There was a time when I was reading a Don Camillo book almost every other day. I was then deeply interested in politics and most of my friends and mentors – to the immense anger of my father – were hardcore Communists. Few of them had heard of Don Camillo books. The others who did lacked the basic sense of humour to appreciate it. Believe it or not, used books then could be bought for just one rupee. There was also a period when Penguin (if I am not wrong) came out with cheap book editions when classics were selling for one rupee. I was basically interested in Don Camillo books because the events in them took place in a bourgeois democratic country where the Communists were very strong. We were all then sure of Communists posing a strong challenge to the Congress Government.
The prestige of the Communist party, Soviet Union and Stalin, was at its highest in the years immediately following the Second World War. After the fall of Mussolini in 1943, the Communists organized resistance against the Nazis in a big way and the Communists participated in every Government from 1944 to 1947 with Comrade Togliatti serving as the Deputy Chief Minister. The main party however was the Christian Democratic Party and naturally their relationship with the Communists was uneasy, though initially somewhat friendly. The Party broke with the Communists (and Socialists) in 1947, thanks to Harry Truman, but Communists were a force to contend with until 1976 when they won about 35% of the popular votes in the elections.
More than fifty years after his death, the author of these novels, Giovannino Guareschi continues to remain a part of the Italian collective imagination as a consummate humorist, storyteller, editor, satirist, and journalist. Indeed, he is the most translated Italian author of the twentieth century, with more than twenty-five million copies of anthologized Don Camillo stories sold worldwide. Such is the fame of Don Camillo
The two primary characters in this stories are Don Camillo, a burly Catholic priest who is always ready for fist-fights, boxing contests and even using a gun when required and and his constant antagonist Peppone, the village mayor, who is equally hefty and a good match for the priest. The stories take place during the height of the Cold War in a small rural Italian town.
Don Camillo is a strong-willed but wise priest constantly at odds with the cunning Communist Mayor Giuseppe Peppone Bottazzi. Both priest and mayor share a deep concern for the well-being of their village’s citizens, but differ over what’s best for them.
Peppone makes fiery speeches praising the virtues of the Communist party while vilifying the non-communist reactionaries, who he thinks are vermin. Don Camillo, on the other hand, considers Communism, the religion of the very Devil.

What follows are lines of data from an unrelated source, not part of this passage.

Relaxed crystal structures

Na5V3O8 (P1), relaxed in r2SCAN:
{"group": "P1", "cell": {"a": 5.394, "b": 5.435, "c": 6.843, "alpha": 104.84, "beta": 104.72, "gamma": 109.15}, "sites": [["Na", "1a", 0, 0, 0], ["Na", "1a", 0.1134, 0.6396, 0.2574], ["Na", "1a", 0.2392, 0.2541, 0.4869], ["Na", "1a", 0.3587, 0.8827, 0.7369], ["Na", "1a", 0.7484, 0.7627, 0.5164], ["V", "1a", 0.4883, 0.5124, 0.0158], ["V", "1a", 0.6277, 0.1228, 0.2383], ["V", "1a", 0.8544, 0.3642, 0.7267], ["O", "1a", 0.1128, 0.2101, 0.7782], ["O", "1a", 0.2895, 0.7417, 0.0062], ["O", "1a", 0.4146, 0.3725, 0.2194], ["O", "1a", 0.54, 0.055, 0.4984], ["O", "1a", 0.6515, 0.5732, 0.7867], ["O", "1a", 0.7191, 0.2617, 0.0095], ["O", "1a", 0.809, 0.8746, 0.2278], ["O", "1a", 0.9514, 0.4664, 0.5061]]}

Na3V2O5 (P-1), relaxed in r2SCAN:
{"group": "P-1", "cell": {"a": 5.435, "b": 6.094, "c": 7.055, "alpha": 79.16, "beta": 73.63, "gamma": 74.54}, "sites": [["V", "2i", 0.9896, 0.2659, 0.9648], ["V", "2i", 0.2036, 0.0271, 0.5891], ["Na", "2i", 0.4194, 0.8588, 0.186], ["Na", "2i", 0.4033, 0.3509, 0.2038], ["Na", "2i", 0.7846, 0.4569, 0.4157], ["O", "2i", 0.7633, 0.048, 0.113], ["O", "2i", 0.0835, 0.1299, 0.3453], ["O", "2i", 0.5083, 0.2064, 0.4974], ["O", "2i", 0.9365, 0.3094, 0.7207], ["O", "2i", 0.2434, 0.4479, 0.929]]}

V2O5 (I213), no spin, relaxed in r2SCAN:
{"group": "I2_13", "cell": {"a": 8.188}, "sites": [["V", "8a", 0.0425, 0.0425, 0.0425], ["O", "8a", 0.9318, 0.9318, 0.9318], ["O", "12b", 0.0021, 0, 0.25]]}

V2O5 (C2), no spin, relaxed in r2SCAN:
{"group": "C2", "cell": {"a": 9.971, "b": 5.65, "c": 9.925, "beta": 107.9}, "sites": [["V", "4c", 0.0395, 0, 0.186], ["V", "4c", 0.1254, 0.6447, 0.6427], ["O", "2a", 0, 0.0033, 0], ["O", "2b", 0, 0.5004, 0.5], ["O", "4c", 0.0175, 0.2345, 0.7641], ["O", "4c", 0.0433, 0.7538, 0.7652], ["O", "4c", 0.1779, 0.8676, 0.5778], ["O", "4c", 0.223, 0.9775, 0.2656]]}

V2O5 (Cc), no spin, relaxed in r2SCAN:
{"group": "Cc", "cell": {"a": 5.604, "b": 10.096, "c": 9.453, "beta": 93.05}, "sites": [["V", "4a", 0, 0.1088, 0], ["V", "4a", 0.1529, 0.1759, 0.6711], ["O", "4a", 0.1583, 0.0144, 0.6008], ["O", "4a", 0.1645, 0.168, 0.8581], ["O", "4a", 0.271, 0.4603, 0.4305], ["O", "4a", 0.3997, 0.2645, 0.6121], ["O", "4a", 0.4148, 0.2519, 0.1174]]}

V2O5 (Cc), relaxed in r2SCAN:
{"group": "Cc", "cell": {"a": 5.603, "b": 10.093, "c": 9.448, "beta": 93.08}, "sites": [["V", "4a", 0, 0.1083, 0], ["V", "4a", 0.1528, 0.1766, 0.6714], ["O", "4a", 0.1583, 0.0153, 0.6004], ["O", "4a", 0.1647, 0.168, 0.8584], ["O", "4a", 0.271, 0.4606, 0.43], ["O", "4a", 0.3995, 0.2654, 0.6126], ["O", "4a", 0.4145, 0.2511, 0.118]]}

Relaxed structures: MoTe2

Sheets with different numbers of (0001) layers were taken from layered MoTe2, stacked as in the bulk. Each sheet stands free in vacuum, and its atoms and in-plane lattice relaxed.

A sheet of MoTe2 (P63/mmc), 3 layers, relaxed in rev-vdW-DF2 (Quantum ESPRESSO):
9
Lattice="3.5352 0 0 -1.7676 3.0616 0 0 0 30.6977" pbc="T T F"
Te 1.768 1.021 6.45
Mo 0 2.041 8.259
Te 1.768 1.021 10.072
Te 0 2.041 13.537
Mo 1.768 1.021 15.349
Te 0 2.041 17.161
Te 1.768 1.021 20.626
Mo 0 2.041 22.439
Te 1.768 1.021 24.248

Relaxed structures: NaLaRu2O6

In NaLaRu2O6, every Na atom was replaced by Li or K. Each began in the structure of NaLaRu2O6, and the atoms and the lattice relaxed within its symmetry.

LiLaRu2O6 (P4/mmm), unstable to distortion according to a learned potential, relaxed in PBEsol (VASP):
{"group": "P4/mmm", "cell": {"a": 3.915, "c": 7.604}, "sites": [["La", "1b", 0, 0, 0.5], ["Li", "1a", 0, 0, 0], ["O", "1c", 0.5, 0.5, 0], ["O", "1d", 0.5, 0.5, 0.5], ["O", "4i", 0, 0.5, 0.2744], ["Ru", "2h", 0.5, 0.5, 0.2416]]}

KLaRu2O6 (P4/mmm), spin-polarized, unstable to distortion according to a learned potential, relaxed in PBEsol (VASP):
{"group": "P4/mmm", "cell": {"a": 3.949, "c": 7.64}, "sites": [["K", "1a", 0, 0, 0], ["La", "1b", 0, 0, 0.5], ["O", "1c", 0.5, 0.5, 0], ["O", "1d", 0.5, 0.5, 0.5], ["O", "4i", 0, 0.5, 0.279], ["Ru", "2h", 0.5, 0.5, 0.2436]]}
Relaxed structures: YZn

In YZn, every Zn atom was replaced by Au or Hg. Each began in the structure of YZn, and the atoms and the lattice relaxed within its symmetry.

YZn (Pm-3m), relaxed in LAK (VASP):
{"group": "Pm-3m", "cell": {"a": 3.627}, "sites": [["Y", "1a", 0, 0, 0], ["Zn", "1b", 0.5, 0.5, 0.5]]}

YAu (Pm-3m), relaxed in LAK (VASP):
{"group": "Pm-3m", "cell": {"a": 3.639}, "sites": [["Au", "1b", 0.5, 0.5, 0.5], ["Y", "1a", 0, 0, 0]]}

YHg (Pm-3m), relaxed in LAK (VASP):
{"group": "Pm-3m", "cell": {"a": 3.771}, "sites": [["Hg", "1b", 0.5, 0.5, 0.5], ["Y", "1a", 0, 0, 0]]}

YHg (Pm-3m), held on the lattice of YZn, relaxed in PBEsol (Quantum ESPRESSO):
{"group": "Pm-3m", "cell": {"a": 3.518}, "sites": [["Hg", "1b", 0.5, 0.5, 0.5], ["Y", "1a", 0, 0, 0]]}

In the books, the Communist Party happens to be the principal and often only political party in the Italian town. Don Camillo feels a responsibility to be not only the town’s religious leader, but also the opposition political functionary. And, even though the two bicker constantly in public, the reader will immediately be able to sense a certain secret respect between Priest and Mayor.
The third important character in the book is Jesus Christ. Don Camillo frequently consults with Christ on the Crucifix for help and guidance, and the reader is witness to these wonderful, amusing conversations. Christ, with exceptional tolerance, offers direction and, more than often, gentle reprimands for Don Camillo’s intolerance. But at times, Camillo emerges the winner.
The Communists in the novels breathe fire on political platforms but they attend mass and baptize their children.
Let me give you some feel of the novels.
This is a conversation between the Lord and the priest.
“Lord, let me beat him up for you!” “You’ll do nothing of the kind,” said the Lord. “But, Lord, you can’t trust a red! Let me at least hit him with this candle!” “NO,” scolds the Lord, “Your hands were made for blessing.” Lord, my hands were made for blessing but not my feet!” And he uses his feet.
Listen to this:
What do you wish to name this child?, he asked Peppone’s wife.
“Lenin Libero Antonio”, she replied.
“Then go and get him baptized in Russia.”
After a contest of fist fight, in which the Lord sides with Camillo, Peppone is defeated and he agrees to change the name of the child.
“What am I to name him?”
“Camillo Libero Antonio”
“No, We name him Libero Camillo Lenin. Yes, Lenin. When you have Camillo around such folks as he are quite useless.”
On another occasion, when the Lord tells Camillo not to carry a gun, he says airily , ‘Nothing can defeat good Conscience, Don Camillo.”
“I know, Lord, but the trouble is people don’t fire at the conscience but between the shoulders.”
I can go on and on.
After all these years, I agree many of the episodes read contrived, but the overall charm is still intact. I would like youngsters to pick the first book and if they like what they read they should read the rest of the set. As for me, the books will always appeal to me because they imagine situations when communism can coexist with religion, each secretly respecting the other.